→ **WHAT IS NEEDED**: Your answer should be every line of the records that contains the word "checked".

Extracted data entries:

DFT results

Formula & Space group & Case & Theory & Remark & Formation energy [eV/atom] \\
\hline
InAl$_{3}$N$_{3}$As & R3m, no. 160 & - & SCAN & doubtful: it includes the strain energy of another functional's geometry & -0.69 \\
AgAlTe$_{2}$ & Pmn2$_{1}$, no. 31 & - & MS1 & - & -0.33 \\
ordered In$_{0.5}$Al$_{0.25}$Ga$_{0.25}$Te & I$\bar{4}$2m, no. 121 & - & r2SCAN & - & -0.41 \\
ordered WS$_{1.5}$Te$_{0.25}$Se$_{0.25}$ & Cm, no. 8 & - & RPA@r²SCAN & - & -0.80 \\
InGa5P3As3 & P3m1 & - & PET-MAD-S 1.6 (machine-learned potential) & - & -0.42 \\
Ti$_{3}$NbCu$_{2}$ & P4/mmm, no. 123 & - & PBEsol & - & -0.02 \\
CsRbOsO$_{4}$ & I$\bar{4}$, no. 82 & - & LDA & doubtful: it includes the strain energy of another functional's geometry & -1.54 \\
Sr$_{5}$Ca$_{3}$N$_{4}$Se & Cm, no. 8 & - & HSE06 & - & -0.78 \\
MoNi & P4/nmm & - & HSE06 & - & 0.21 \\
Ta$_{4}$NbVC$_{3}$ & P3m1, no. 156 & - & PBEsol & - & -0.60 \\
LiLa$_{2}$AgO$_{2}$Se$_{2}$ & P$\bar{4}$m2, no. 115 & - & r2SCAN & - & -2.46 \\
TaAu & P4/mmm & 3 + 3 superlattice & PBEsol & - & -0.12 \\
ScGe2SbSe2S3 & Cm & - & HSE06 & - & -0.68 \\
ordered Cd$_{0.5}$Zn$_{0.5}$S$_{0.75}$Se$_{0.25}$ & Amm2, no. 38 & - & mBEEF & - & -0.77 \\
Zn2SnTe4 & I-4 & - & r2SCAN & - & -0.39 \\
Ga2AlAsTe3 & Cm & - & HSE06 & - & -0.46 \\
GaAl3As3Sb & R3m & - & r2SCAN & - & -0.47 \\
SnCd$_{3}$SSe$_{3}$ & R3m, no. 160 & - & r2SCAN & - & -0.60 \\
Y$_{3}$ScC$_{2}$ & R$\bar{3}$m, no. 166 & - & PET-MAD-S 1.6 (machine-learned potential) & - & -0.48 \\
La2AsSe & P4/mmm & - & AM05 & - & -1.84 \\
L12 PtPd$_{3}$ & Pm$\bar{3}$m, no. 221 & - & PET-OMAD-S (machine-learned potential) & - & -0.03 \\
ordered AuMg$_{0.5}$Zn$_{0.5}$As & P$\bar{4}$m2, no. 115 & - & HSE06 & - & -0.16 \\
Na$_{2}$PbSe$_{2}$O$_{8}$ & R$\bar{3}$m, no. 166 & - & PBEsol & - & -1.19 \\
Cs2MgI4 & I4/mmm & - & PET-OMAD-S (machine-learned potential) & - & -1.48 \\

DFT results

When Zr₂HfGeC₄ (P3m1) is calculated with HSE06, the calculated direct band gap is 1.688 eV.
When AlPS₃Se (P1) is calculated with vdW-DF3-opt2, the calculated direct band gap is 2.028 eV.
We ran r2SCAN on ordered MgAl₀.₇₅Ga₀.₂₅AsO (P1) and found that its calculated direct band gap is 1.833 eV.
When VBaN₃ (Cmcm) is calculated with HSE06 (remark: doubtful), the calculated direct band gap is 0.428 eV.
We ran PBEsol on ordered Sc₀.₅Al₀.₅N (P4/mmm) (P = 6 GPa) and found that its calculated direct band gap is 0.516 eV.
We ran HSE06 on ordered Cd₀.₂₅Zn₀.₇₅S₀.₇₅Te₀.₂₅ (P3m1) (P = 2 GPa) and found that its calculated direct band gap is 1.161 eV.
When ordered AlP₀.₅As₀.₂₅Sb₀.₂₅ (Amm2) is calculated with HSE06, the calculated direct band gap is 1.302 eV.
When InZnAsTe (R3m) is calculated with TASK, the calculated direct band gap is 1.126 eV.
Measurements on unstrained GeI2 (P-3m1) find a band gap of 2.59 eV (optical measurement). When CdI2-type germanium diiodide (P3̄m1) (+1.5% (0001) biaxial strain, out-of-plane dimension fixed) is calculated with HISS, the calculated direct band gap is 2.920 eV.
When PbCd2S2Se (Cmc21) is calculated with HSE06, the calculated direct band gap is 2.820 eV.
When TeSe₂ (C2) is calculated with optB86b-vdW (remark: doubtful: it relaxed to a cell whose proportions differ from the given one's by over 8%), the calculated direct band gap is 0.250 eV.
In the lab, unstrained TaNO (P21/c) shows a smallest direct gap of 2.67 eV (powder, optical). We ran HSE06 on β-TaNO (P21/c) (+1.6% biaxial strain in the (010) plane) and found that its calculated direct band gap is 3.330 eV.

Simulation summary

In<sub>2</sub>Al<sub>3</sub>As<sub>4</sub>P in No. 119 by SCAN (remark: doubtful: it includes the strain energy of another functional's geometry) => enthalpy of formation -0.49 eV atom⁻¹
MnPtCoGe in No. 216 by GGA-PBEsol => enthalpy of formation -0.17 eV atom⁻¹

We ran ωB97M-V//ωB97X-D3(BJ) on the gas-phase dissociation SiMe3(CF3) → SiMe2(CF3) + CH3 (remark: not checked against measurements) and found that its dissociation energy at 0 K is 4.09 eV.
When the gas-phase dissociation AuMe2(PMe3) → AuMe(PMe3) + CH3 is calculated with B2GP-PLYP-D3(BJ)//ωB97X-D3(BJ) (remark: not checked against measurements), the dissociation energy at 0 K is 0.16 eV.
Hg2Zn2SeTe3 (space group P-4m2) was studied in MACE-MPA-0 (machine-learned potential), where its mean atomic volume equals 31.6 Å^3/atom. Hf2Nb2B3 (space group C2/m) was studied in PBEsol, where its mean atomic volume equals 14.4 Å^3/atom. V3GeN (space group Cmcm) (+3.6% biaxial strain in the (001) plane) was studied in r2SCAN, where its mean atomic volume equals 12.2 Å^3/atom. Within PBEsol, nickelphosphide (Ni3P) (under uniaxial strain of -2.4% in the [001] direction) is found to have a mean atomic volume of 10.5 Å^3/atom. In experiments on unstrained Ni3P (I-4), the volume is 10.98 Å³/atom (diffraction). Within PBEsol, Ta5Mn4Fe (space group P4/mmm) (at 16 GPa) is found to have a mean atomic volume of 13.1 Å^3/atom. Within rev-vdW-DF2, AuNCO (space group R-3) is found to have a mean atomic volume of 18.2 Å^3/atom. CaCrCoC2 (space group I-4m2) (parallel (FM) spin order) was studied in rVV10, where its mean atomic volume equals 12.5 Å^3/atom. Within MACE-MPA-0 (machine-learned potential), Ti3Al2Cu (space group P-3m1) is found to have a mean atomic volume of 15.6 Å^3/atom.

→ **FINAL ANSWER**:
We ran ωB97M-V//ωB97X-D3(BJ) on the gas-phase dissociation SiMe3(CF3) → SiMe2(CF3) + CH3 (remark: not checked against measurements) and found that its dissociation energy at 0 K is 4.09 eV.
When the gas-phase dissociation AuMe2(PMe3) → AuMe(PMe3) + CH3 is calculated with B2GP-PLYP-D3(BJ)//ωB97X-D3(BJ) (remark: not checked against measurements), the dissociation energy at 0 K is 0.16 eV.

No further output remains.